» Extract provided:
Today’s episode focuses on the measurability of KPIs in organizational justice. Tom is joined by Philip Winterburn, Chief Product Officer at Convercent. Together, they dive deep into fairness, using surveys to test the ethical health of an organization, and the value of benchmarking. Organizational justice is not just about procedures, it goes beyond the law. It’s about how we treat employees throughout their employment. Fairness is when the hierarchy doesn’t affect the consequences of unethical behavior.

  • Why should we be measuring organizational justice? Philip talks about how organizations that follow standards of fairness and justice have higher employee engagement. He breaks it down to 3 Key Organizational Justice Beliefs (Employees): Do employees believe that there is fairness in the distribution of outcomes for the level of effort put in? Do employees believe the process that derives these outcomes is fair? Do employees believe that they're actually treated fairly and with respect?
  • You should also consider their perception of things. Is their perception of the process fair, and thus, the outcomes will be fair? Philip talks about how we can drive that perception and what measures we should have around that belief. The best driver is how quickly compliance cases are being managed to closure. The longer the case drags on, the faster the organization's credibility falls. Employees need to feel that their concern is being properly handled, which is why communication plays a huge role in this KPI.
  • What are some KPIs that are critical for organizational justice? Case closure rates, reporting rates, and surveying: these are great ways to measure an employee’s perception of fairness within the organization.
  • Would an anti-retaliation metric be a KPI of organizational justice? Yes. Philip talks about his fascination with the undercurrent that is retaliation. Most organizations see retaliation in very large terms. Because of this, they often miss the subtle retaliations that occur in the office. Be aware of the smaller picture and don't brush these off; even subtle tensions can stir bigger conflicts.

Tom and Philip talk about surveys and answer these key questions:

  • What are the benefits and risks of running a survey? Surveys give compliance managers the opportunity to understand the inside workings of the organization. This does not come without its own risks. With the right levels of participation and transparency, surveys prove to be incredibly powerful information. If deployed incorrectly, the results can become biased and won’t accurately represent the organization.
  • How can you utilize a survey to test the ethical health of an organization? Gather a response set that is representative and understands the distribution in their responses.
  • How do you measure extremes that are present in some surveys? Get enough people participating so you have a good balance in representation of the organization. Some of the participants' opinions might be extreme cases, but most should be a moderate variation.
  • Context is key when dealing with benchmarking. The human element makes benchmarking tricky. There’s rarely a clear right or wrong answer, just a magic “in-between” number where you meet the happy medium that all compliance officers are looking for. How do you get this magic number? Study the benchmarks from your organization and others, and consider what you chose to benchmark your organization against.
  • Philip shares how they’ve been bringing benchmarks to life through analytics. With analytics, you can monitor your organization’s data progress on a daily basis, and then cross-reference benchmarks across other organizations listed in their systems.

Ongoing Education

If you’re a compliance professional looking for a convenient and effective way to fulfill your continuing education requirements, go to FCPAComplianceReport.com/Courses and choose from 4 hour-long training packages that will keep you up to date with the latest developments in the compliance field.

» What is being asked: Which three Key Organizational Justice Beliefs of employees does Philip break things down to in the episode summary on organizational justice? List them all.

» Provided data:
Calculated properties

crystal & symmetry & system & experiment & functional & remark & E$_{vac}$ − E$_{VBM}$ [eV] \\
\hline
M'-YTaO4 & P2/c & (010) surface, 10.8 Å film & - & PBE & - & 7.39 \\
CdHgSTe(11$\bar{2}$0) & No. 160 & 6.6 Å thick film & - & LDA & - & 5.57 \\
3C-SiC(110) & - & hydrogen-terminated film, 6.2 Å thick & - & PBEsol & - & 5.15 \\
FeBr$_{3}$ & No. 148 & nanosheet, 1L nanosheet & - & PBE & - & 6.41 \\
Cu$_{2}$GeSe$_{3}$(010) & No. 9 & 11.8 Å thick film & - & PBEsol & - & 4.90 \\
Sn$_{2}$AsPCl$_{2}$ & No. 6 & nanosheet, 1L nanosheet & - & SCAN & doubtful & 6.01 \\
alpha-HgI$_{2}$ & - & nanosheet, 2 ML & - & r2SCAN+D4 & - & 6.30 \\
TlBiTe2 & R-3m & (10-10) surface, 5.3 Å film & - & HSE03 & - & 4.91 \\
Li$_{4}$NH & - & thin film exposing the (001) face, film thickness ~10 Å & - & BLYP & - & 1.81 \\
GaAl$_{3}$O$_{6}$(11$\bar{2}$0) & No. 148 & 9.8 Å thick film & - & r2SCAN & - & 8.07 \\
pyrite-type PtSb$_{2}$(001) & - & 6.5 Å thick film & - & LDA & - & 4.85 \\
chalcopyrite CuInTe$_{2}$(110) & - & 6.6 Å thick film & - & RPBE & doubtful: this method may have relaxed the cell to another structure than the given one & 4.88 \\
Ba$_{2}$Ge(010) & No. 62 & 10.9 Å thick film & - & PBE & - & 2.24 \\
CaCdBr$_{4}$ & - & nanosheet & - & LDA & - & 7.62 \\
Sc$_{2}$AlN$_{3}$(001) & No. 71 & 18.5 Å thick film & - & PBE & - & 3.38 \\
chalcopyrite ZnGeP2 & I-42d & (110) surface, 3.9 Å film & - & HSE06@PBE & - & 6.21 \\
MoS$_{2}$ & - & nanosheet & - & PBEsol & - & 5.97 \\
ScInAl2N4 & R-3m & (11-20) surface, 6.2 Å film & - & LAK & - & 4.69 \\
InN(11$\bar{2}$0) & - & 3.6 Å thick film & - & HSEsol & - & 6.22 \\
BiIr₂NbS₈ & - & two-dimensional (2D) nanosheet & - & PBEsol & doubtful & 5.80 \\
B2 CsCl(110) & - & 11.5 Å thick film & CsCl (Pm-3m): ionisation energy 7.71 eV (photoelectric threshold) & revPBE & - & 5.31 \\
BN & P-6m2 & sheet, 2 layers & - & r2SCAN & doubtful & 6.09 \\
GeSb$_{2}$Se$_{2}$Te$_{2}$ & No. 160 & nanosheet, 1L nanosheet & - & HSEsol & doubtful & 4.89 \\
γ-GaSe & - & nanosheet, 2 ML & GaSe (P-6m2): ionisation energy 5.4 eV (ultraviolet photoemission in ultrahigh vacuum) & LDA & - & 5.70 \\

r²SCAN+U gives Bi₄Mn₃ScO₁₂ (C2) a net spin moment of 0.6 μB/atom.

r²SCAN+U gives NiAmAtO₆ (P312) a net spin moment of 0.7 μB/atom.

r2SCAN gives Sc₅Co₄Ni (P4/mmm) a net spin moment of 0.1 μB/atom.

r2SCAN predicts that La₂MgCoSn (P4/mmm) has a net spin moment of 0.0 μB/atom.

r2SCAN gives Chevrel-phase CeMo6Se8 (R-3) a net spin moment of 0.0 μB/atom.

r²SCAN+rVV10 gives Eu2OI2 (Ibam) a net spin moment of 2.8 μB/atom.

r2SCAN gives Zr₂RhIn (P4/mmm) a net spin moment of 0.0 μB/atom.

r²SCAN+U predicts that TiVO₄ (C2) has a net spin moment of 0.2 μB/atom.

r²SCAN+U+rVV10 predicts that Rb₂LiMnCl₆ (P3̄m1) has a net spin moment of 0.4 μB/atom.

r²SCAN+U gives Cs₃K₂VF₉ (C2/m) a net spin moment of 0.1 μB/atom.

r2SCAN predicts that NbV₂Sb (Ama2) has a net spin moment of 0.0 μB/atom.

r²SCAN+rVV10 gives RbCeMgTe₃ (Cmcm) a net spin moment of 0.0 μB/atom.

Calculated properties

Q: What does GGA-PBE give for CoSbO4(1 0 0) (space group No. 119) (5.9 Å film)?
A: The calculated bandgap energy is 0.0 eV.

Task: estimate the DFT-LDA result for a neutral N vacancy defect (VN) (site 4 of 4) in Mg2GeSiN4 (space group No. 7) (32-atom cell, from the pure elements).
Answer: energy of formation 4.7 eV

Q: What does GGA-PBE give for a substitutional Zn impurity at the Bi site (ZnBi) in a sheet of BiSbSe3 (1 in 7) (remark: doubtful)?
A: The workfunction is 5.5 eV.

Q: What does GGA-PBE give for SnSiO4(0 1 0) (space group No. 65) (13.0 Å film)?
A: The ionization potential (IP) is 7.3 eV.

Q: What does SevenNet-l3i5 (machine-learned potential) give for TaSiC2 (space group P63mc)?
A: The elastic tensor component C44 is 43.55 GPa, the Hill-averaged Poisson ratio is 0.337, the longitudinal sound speed in the polycrystalline material is 5.920 km s⁻¹, the transverse sound velocity vt of the polycrystalline aggregate is 2.937 km s⁻¹ and the Debye temperature from elastic constants is 423.4 K.

Task: estimate the MACE-MPA-0 (machine-learned potential) result for normal spinel MgAl2O4.
Answer: formation enthalpy -3.1 eV per atom
In the lab, it shows a formation enthalpy of -552.6 kcal/mol (spinel, 298.15 K, equilibrium).

Q: What does r²SCAN+rVV10 give for CoNiF4(0 1 0) (space group No. 65) (6.7 Å film) (remark: doubtful: it includes the strain energy of another functional's geometry)?
A: The E_surf is 0.5 J/m2.

Q: What does optB86b-vdW give for Ni2GeSi (space group No. 11)?
A: The N(E) within ~0.2 eV of EF is 0.286 states/eV per atom.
Simulation summary

## MnMgO$_{2}$ (P2$_{1}$/m)
HSE06 results
calculated widest gap near the Fermi level: 3.822 eV
calculated gap between filled and empty levels: 3.822 eV
largest spin moment on one atom: 4.520 μB

## BiAu$_{2}$Mg (110) surface (P4/mmm), 9.7 Å film
PBEsol+D3 results
work function: 4.22 eV

## Mg3La3AuIn2 (P-62m)
PBEsol results
lowest optical phonon at the zone centre (negative if imaginary): 59.88 cm⁻¹

## ordered Mg$_{0.2}$Hg$_{0.6}$Zn$_{0.2}$Te (Cm), neutral vacant Te site (site 4 of 5), 30-atom cell, from the pure elements
PBEsol results
defect formation energy: 3.21 eV

## magnesium aluminium oxide (Cmcm), Zn incorporated on the Al sublattice, 1 in 20
TPSSh results
calculated widest gap near the Fermi level: 5.186 eV
net spin moment of the cell: 1 μB
largest spin moment on one atom: 0.441 μB

## dilithium oxide (110) surface (Fm$\bar{3}$m), 8.1 Å film
MACE-MPA-0 (machine-learned potential) results
surface energy: 0.88 J/m²

## C40 TiSi2 (P6222)
PBEsol results
volume: 13.8 Å³ per atom
measured: TiSi2 (Fddd): volume 14.14 Å³/atom (diffraction)

## 3R delafossite CuYO$_{2}$, P incorporated on the Cu sublattice, 1 in 13
PBEsol results
net spin moment of the cell: 2 μB
largest spin moment on one atom: 0.444 μB

## TaNb5C6 (P-3m1), P substituting for C (site 3 of 3), 1 in 24
MACE-MPA-0 (machine-learned potential) results
substitution energy: 0.73 eV

## Al$_{2}$CuCo (110) surface (Fm$\bar{3}$m), 8.2 Å film
LDA results
remark: doubtful: it includes the strain energy of another functional's geometry
surface energy: 1.72 J/m²

## NiPt$_{2}$Fe (P4/mmm), Ru incorporated on the Pt sublattice, 1 in 16
PBEsol results
density of states within about 0.4 eV of the Fermi level: 0.985 states/eV per atom
spin polarisation near the Fermi level: -36.06 %
largest spin moment on one atom: 3.172 μB

## GaBa$_{5}$Si$_{2}$ (Fmmm), K incorporated on the Ba sublattice (13-fold site), 1 in 20
HSE06 results
density of states within about 0.4 eV of the Fermi level: 0.725 states/eV per atom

Calculated properties

According to DFT (r2SCAN), Y6Rh5Zn (Immm, no. 71) has a stiffness matrix element C11 of 154 GPa, a stiffness matrix element C12 of 82.4 GPa, a stiffness matrix element C13 of 80.3 GPa, a stiffness matrix element C22 of 156 GPa, a stiffness matrix element C23 of 80.0 GPa and a stiffness matrix element C33 of 158 GPa.

At the DFT (r2SCAN) level, ordered Ba0.5Ca0.5ZrO3 (Cmmm, no. 65) shows a stiffness matrix element C11 of 294 GPa, a stiffness matrix element C12 of 63.1 GPa, a stiffness matrix element C13 of 94.3 GPa, a stiffness matrix element C22 of 272 GPa, a stiffness matrix element C23 of 101 GPa and a stiffness matrix element C33 of 347 GPa.

At the DFT (r2SCAN) level, Sc6Ge2SbS3 (C2/m, no. 12) shows a stiffness matrix element C46 of -11.6 GPa.

At the DFT (r2SCAN) level, Y3IrSn3 (C2/m, no. 12) shows a stiffness matrix element C11 of 157 GPa, a stiffness matrix element C12 of 52.4 GPa, a stiffness matrix element C13 of 44.8 GPa, a stiffness matrix element C22 of 134 GPa, a stiffness matrix element C23 of 73.0 GPa and a stiffness matrix element C33 of 133 GPa.

At the r2SCAN+U level, MgV5O12 (P1, no. 1) shows a stiffness matrix element C24 of 4.0 GPa, a stiffness matrix element C25 of -5.1 GPa, a stiffness matrix element C26 of 8.8 GPa, a stiffness matrix element C34 of 3.5 GPa, a stiffness matrix element C35 of 12.5 GPa and a stiffness matrix element C36 of -3.9 GPa.

At the DFT (r2SCAN) level, MgAgAuIn (F-43m, no. 216) shows a stiffness matrix element C11 of 96.8 GPa, a stiffness matrix element C12 of 88.4 GPa and a stiffness matrix element C44 of 52.4 GPa.

According to DFT (r2SCAN), Y2IrAgAl4 (Amm2, no. 38) has a stiffness matrix element C44 of 49.0 GPa, a stiffness matrix element C55 of 60.0 GPa and a stiffness matrix element C66 of 93.9 GPa.

According to DFT (r2SCAN), Ca4Co2NiC5 (C2/m, no. 12) has a stiffness matrix element C46 of -2.2 GPa.

At the DFT (r2SCAN) level, Ca3Ni4Si2 (C2/m, no. 12) shows a stiffness matrix element C11 of 116 GPa, a stiffness matrix element C12 of 44.6 GPa, a stiffness matrix element C13 of 45.1 GPa, a stiffness matrix element C22 of 177 GPa, a stiffness matrix element C23 of 62.0 GPa and a stiffness matrix element C33 of 129 GPa.

According to r2SCAN+rVV10, C10H16O4S2 (P-1, no. 2) has a stiffness matrix element C44 of 9.0 GPa, a stiffness matrix element C55 of 10.8 GPa, a stiffness matrix element C66 of 6.8 GPa, a stiffness matrix element C14 of -1.6 GPa, a stiffness matrix element C15 of 1.1 GPa and a stiffness matrix element C16 of 0.6 GPa.

At the DFT (r2SCAN) level, YSc2Ni (Pnma) shows a stiffness matrix element C11 of 101 GPa, a stiffness matrix element C12 of 43.6 GPa, a stiffness matrix element C13 of 44.8 GPa, a stiffness matrix element C22 of 89.5 GPa, a stiffness matrix element C23 of 51.0 GPa and a stiffness matrix element C33 of 102 GPa.

At the DFT (r2SCAN) level, SrPtSi3 (I4mm, no. 107) shows a stiffness matrix element C11 of 170 GPa, a stiffness matrix element C12 of 64.4 GPa, a stiffness matrix element C13 of 75.1 GPa, a stiffness matrix element C33 of 189 GPa, a stiffness matrix element C44 of 68.6 GPa and a stiffness matrix element C66 of 51.3 GPa.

» Solution to the exercise:
- Whether employees believe that there is fairness in the distribution of outcomes for the level of effort put in
- Whether employees believe the process that derives these outcomes is fair
- Whether employees believe that they're actually treated fairly and with respect